# Distance word problem

• February 20th 2009, 11:26 AM
aliveiam
Distance word problem
I am having trouble with this one. I am more interested in the steps than the answer.

A trip from Here to There is 2108 miles. If one car drove 6mph faster than a truck and got There 3 hours before the truck, find the speeds of the car and truck.

I think the car's speed is (truck's speed) + 6, its time is (Truck's time) - 3, and its distance is 2108, but I am unable to get an answer. I have manipulated the d=rt formula but to no avail. Any help would be appreciated.
• February 20th 2009, 11:50 AM
masters
Quote:

Originally Posted by aliveiam
I am having trouble with this one. I am more interested in the steps than the answer.

A trip from Here to There is 2108 miles. If one car drove 6mph faster than a truck and got There 3 hours before the truck, find the speeds of the car and truck.

I think the car's speed is (truck's speed) + 6, its time is (Truck's time) - 3, and its distance is 2108, but I am unable to get an answer. I have manipulated the d=rt formula but to no avail. Any help would be appreciated.

Hi aliveiam,

Let's see....There's probably an easier way to approach this, but this is what I saw first.

Let r = the truck's rate

Let t = the truck's time

Let r + 6 = the car's rate
Let t - 3 = the car's time (the car gets there 3 hours ahead of the truck)

D = 2108 for both of them

Using D = rt,

[1] ${\color{red}rt=2108}$

[2] ${\color{blue}(r+6)(t-3)=2108}$

Solve the system above.
• February 20th 2009, 11:52 AM
Rist
$\begin{cases}
Vt=2108 \\
(V+6)(t-3)=2108
\end{cases}$

Find V (truck's speed) and t (truck's time) out of it. Answers will be: truck's speed is 62, car's speed is 68.
• February 20th 2009, 12:16 PM
aliveiam
I am still having trouble
I appreciate your time with this problem, but I am still unable to come up with the correct solutions. When I begin with [r + 6][t - 3] = 2108, I want to solve for r so I change t in terms of r and I get [r + 6][(distance/rate) - 3] = 2108 which becomes [r + 6][(2108/(r + 6)) - 3] = 2108. When I solve for r, however, I get -6. Do you know where I went wrong? Thank you for your time.
• February 20th 2009, 12:31 PM
Rist
You're trying to solve it, using only one equation.
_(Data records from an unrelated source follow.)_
Task: estimate the HSE06-D3(BJ)//r2SCAN+rVV10 result for the etch step (*O)3SiF + H2S(g) → (*O)2SiF(SH) + *OH (H2S breaking the Si-O back bond) on amorphous SiO₂ with a surface OH concentration of 4.1 × 10¹⁴ cm⁻² (cleavage of the 1.63 Å bond of the Si initially coordinated by F at 1.58 Å and O at 1.60, 1.61 and 1.63 Å, cell area 1.45 nm²) (remark: r2SCAN+rVV10 missed its lab check on barriers; one patch of a glass that a learned potential made; one site of one small amorphous model; the reference surface relaxed to a lower form; the surface is metastable, as it has a lower form).
Answer: activation barrier (from the adsorbed state) 1.97 eV, transition-state energy (relative to the separated reactants) 1.50 eV, reverse barrier 1.95 eV and overall barrier (largest rise from any state to a later one) 1.97 eV

Q: What does rev-vdW-DF2//r2SCAN+rVV10 give for the etch step (*Ge)2(*GeH)SiF + HF(g) → (*Ge)(*GeH)SiF2 + *GeH (HF breaking the Si-Ge back bond) on Si0.5Ge0.5(100)-(2×1), with one H on each dimer atom (at the Si that starts bonded to F at 1.61, Ge at 2.38, Ge at 2.39 and Ge at 2.45 Å, whose 2.39 Å bond breaks, 1.22 nm² cell) (remark: r2SCAN+rVV10 missed its lab check on barriers; one random arrangement of the alloy)?
A: The activation barrier (from the adsorbed state) is 1.41 eV, the transition-state energy (relative to the separated reactants) is 1.06 eV and the reverse barrier is 1.77 eV.

Task: estimate the rev-vdW-DF2//r2SCAN+rVV10 result for the reaction HCl(g) → Cl* + H* (dissociative adsorption) at the two atoms of one dimer (bare As and bare As) on bare GaAs(001)-c(4×4) (β structure) (dimer at the centre of its block, simulation cell of 1.28 nm²) (remark: r2SCAN+rVV10 missed its lab check on barriers).
Answer: activation barrier (from the adsorbed state) 0.80 eV, transition-state energy (relative to the separated reactants) 0.62 eV, reverse barrier 0.16 eV and overall barrier (largest rise from any state to a later one) 0.80 eV

Q: What does optB88-vdW//r2SCAN+rVV10 give for the reaction iPrOH → OiPr* + H* (by O-H scission, with the H going to the surface's N; iPrOH = isopropanol) on bare TiN(100) slab (1.16 nm² of surface per supercell) (remark: r2SCAN+rVV10 missed its lab check on barriers; its electronic state is in doubt)?
A: The activation barrier (from the adsorbed state) is 0.41 eV.

Task: estimate the rev-vdW-DF2//r2SCAN+rVV10 result for the reaction BuPO3H2 → O2P(OH)Bu* + H* (by O-H scission; BuPO3H2 = butylphosphonic acid) on amorphous Ta₂O₅ with 4.7×10¹⁴ OH/cm² (1.27 nm² of surface per supercell) (remark: r2SCAN+rVV10 missed its lab check on barriers; one patch of a glass that a learned potential made; the slab has a lower form).
Answer: activation barrier (from the adsorbed state) 0.25 eV and transition-state energy (relative to the separated reactants) -1.78 eV

Q: What does RPBE//r2SCAN+rVV10 give for the reaction SiHCl3(g) → SiCl3* + H* (dissociative adsorption) at the two atoms of one dimer (bare Si and bare Si) on H-terminated Si(001)-(2×1) except at the reaction site (slab model with a 2.36 nm² lateral cell) (remark: r2SCAN+rVV10 missed its lab check on barriers)?
A: The activation barrier (from the adsorbed state) is 0.53 eV, the transition-state energy (relative to the separated reactants) is 0.68 eV, the reverse barrier is 2.26 eV and the overall barrier (largest rise from any state to a later one) is 0.68 eV.

Q: What does ωB97M-V//r2SCAN+rVV10 give for the reaction O-H* + SiH3(NSi2H6) → O-SiH3* + disilazane (first ligand exchange) on hydroxylated monoclinic HfO₂(1̄11) with 2.3 terminal and 2.3 bridging OH/nm² (slab model with a 1.31 nm² lateral cell) (remark: r2SCAN+rVV10 missed its lab check on barriers; a more strongly bound state lies off this path; other bonds change too)?
A: The activation barrier (from the adsorbed state) is 0.48 eV.

Q: What does optB88-vdW//r2SCAN+rVV10 give for the reaction [C4H9O3P]H* + MoCl5 → [C4H9O3P]MoCl4* + HCl at a full inhibitor layer of butylphosphonic acid (bound by BuPO3H2 + OH* → PC4H10O3* + H2O; 5.6 per nm²) on OH-covered Cu₂O(100) (5.6 bridging OH per nm²), a model for native Cu oxide (1.43 nm² of surface per supercell) (remark: not checked against measurements; from a constrained structure, not a true saddle; the adsorbed precursor is ionized, so this holds only at about one per cell)?
A: The activation barrier (from the adsorbed state) is 5.23 eV.

Task: estimate the rev-vdW-DF2//r2SCAN+rVV10 result for the reaction N-H* + SiH3(NiPr2) → N-SiH3* + HNiPr2 (SiH3(NiPr2) = (diisopropylamino)silane) on amorphous Si₃N₄ with 4.3 NH₂ and 4.3 NH per 100 Å² of surface (1.16 nm² of surface per supercell) (remark: r2SCAN+rVV10 missed its lab check on barriers; a lower path may exist; its edge-sharing tetrahedra may be unusually reactive; one patch of a glass that a learned potential made; the slab has a lower form).
Answer: activation barrier (from the adsorbed state) 1.17 eV and transition-state energy (relative to the separated reactants) 0.58 eV

Task: estimate the HSE06-D3(BJ)//r2SCAN+rVV10 result for the reaction [C6H6N]* + Mo(PhEt)2 → [C6H6N]Mo(PhEt)* + PhEt (Mo(PhEt)2 = bis(ethylbenzene)molybdenum) at a full inhibitor layer of aniline (bound by aniline + OH* → C6H6N* + H2O; 4.5 per nm²) on amorphous Al2O3 with 7.2 OH per nm² (1.11 nm² cell) (remark: not checked against measurements; crowded by its periodic images; from a constrained structure, not a true saddle; one patch of a glass that a learned potential made; the slab has a lower form).
Answer: activation barrier (from the adsorbed state) 4.53 eV

Q: What does r2SCAN+rVV10 give for the reaction O-H* + Mo(NMe2)4 → O-Mo(NMe2)3* + HNMe2 (Mo(NMe2)4 = tetrakis(dimethylamido)molybdenum) on amorphous MoO3 with 4.1 OH per nm² (a model of molybdenum's native oxide) (1.46 nm² cell) (remark: this method missed its lab check on barriers; a higher saddle may lie on the way; a structure isn't fully relaxed; an unconfirmed saddle; one patch of a glass that a learned potential made)?
A: The activation barrier (from the adsorbed state) is 1.02 eV and the transition-state energy (relative to the separated reactants) is -2.53 eV.

Q: What does RPBE//r2SCAN+rVV10 give for the reaction OctPO3H2 → C8H18O3P* + H* (by C-H scission; OctPO3H2 = octylphosphonic acid) on clean W(110) (1.48 nm² of surface per supercell) (remark: r2SCAN+rVV10 missed its lab check on barriers; crowded by its periodic images)?
A: The activation barrier (from the adsorbed state) is 0.99 eV and the transition-state energy (relative to the separated reactants) is 0.88 eV.

Task: estimate the HSE06-D3(BJ)//r2SCAN+rVV10 result for the reaction O-H* + O-TiCl3* → (O)2TiCl2* + HCl (later ligand exchange; following O-H* + TiCl4 → O-TiCl3* + HCl; the grafted Ti is bonded to one O and one OH of the surface) on OH-terminated anatase TiO₂(001) with 4.7 terminal OH groups per nm² (slab model with a 1.28 nm² lateral cell) (remark: r2SCAN+rVV10 missed its lab check on barriers).
Answer: activation barrier 0.47 eV, reverse barrier (from the adsorbed products) 0.42 eV and overall barrier (largest rise from any state to a later one, desorption included) 0.47 eV

Task: estimate the r2SCAN on r2SCAN+rVV10 geometries result for the reaction B-N + NH3 → B-NH2 + H-N of one molecule with one B-N bond in amorphous sp² network of BN (one 1.51 Å bond screened for low saddle-point and product energies, nearest neighbours 3 N for the attacked B and 3 B for the leaving N, whose remaining bonds lie 105° and 135° from this one) (remark: barely checked against measurements; the glass is a bond-switching model; probably about 0.2 eV too low, to judge by coupled cluster on molecules; the highest of 2 saddles; the molecule is no longer intact at the start).
Answer: activation barrier (from the molecule's lowest state beside the bond) 0.62 eV

Q: What does rev-vdW-DF2//r2SCAN+rVV10 give for the reaction O-H* + Mo(NMe2)4 → O-Mo(NMe2)3* + HNMe2 (Mo(NMe2)4 = tetrakis(dimethylamido)molybdenum) on native oxide of Co metal (wurtzite CoO(0001) model, 5.7 bridging OH groups per nm²) (1.40 nm² of surface per supercell) (remark: r2SCAN+rVV10 missed its lab check on barriers; a spin crossing wasn't calculated; an electron probably moves on adsorption; includes a rearrangement of the surface; its electronic state is in doubt; this method nearly closes the oxide's gap)?
A: The activation barrier (from the adsorbed state) is 1.03 eV.

Task: estimate the rev-vdW-DF2//r2SCAN+rVV10 result for the ligand transfer F* + Al(C2H5)3 → C2H5* + AlF(C2H5)2, which hands C2H5 to a top Zn atom (originally bonded to 4 F and 1 O) on fluorinated wurtzite ZnO(10-10), with 11.9 F per nm² (1.34 nm² cell) (remark: r2SCAN+rVV10 missed its lab check on barriers; a higher saddle may lie on the way; a lower path may exist; a structure isn't fully relaxed; its electronic state is in doubt; the surface is metastable, as it has a lower form).
Answer: activation barrier (from the adsorbed state) 0.09 eV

Take t (2108/r) from the first one and put it in the second instead of finding t in the second one and putting it back there.
• February 20th 2009, 12:56 PM
masters
Quote:

Originally Posted by aliveiam
I appreciate your time with this problem, but I am still unable to come up with the correct solutions. When I begin with [r + 6][t - 3] = 2108, I want to solve for r so I change t in terms of r and I get [r + 6][(distance/rate) - 3] = 2108 which becomes [r + 6][(2108/(r + 6)) - 3] = 2108. When I solve for r, however, I get -6. Do you know where I went wrong? Thank you for your time.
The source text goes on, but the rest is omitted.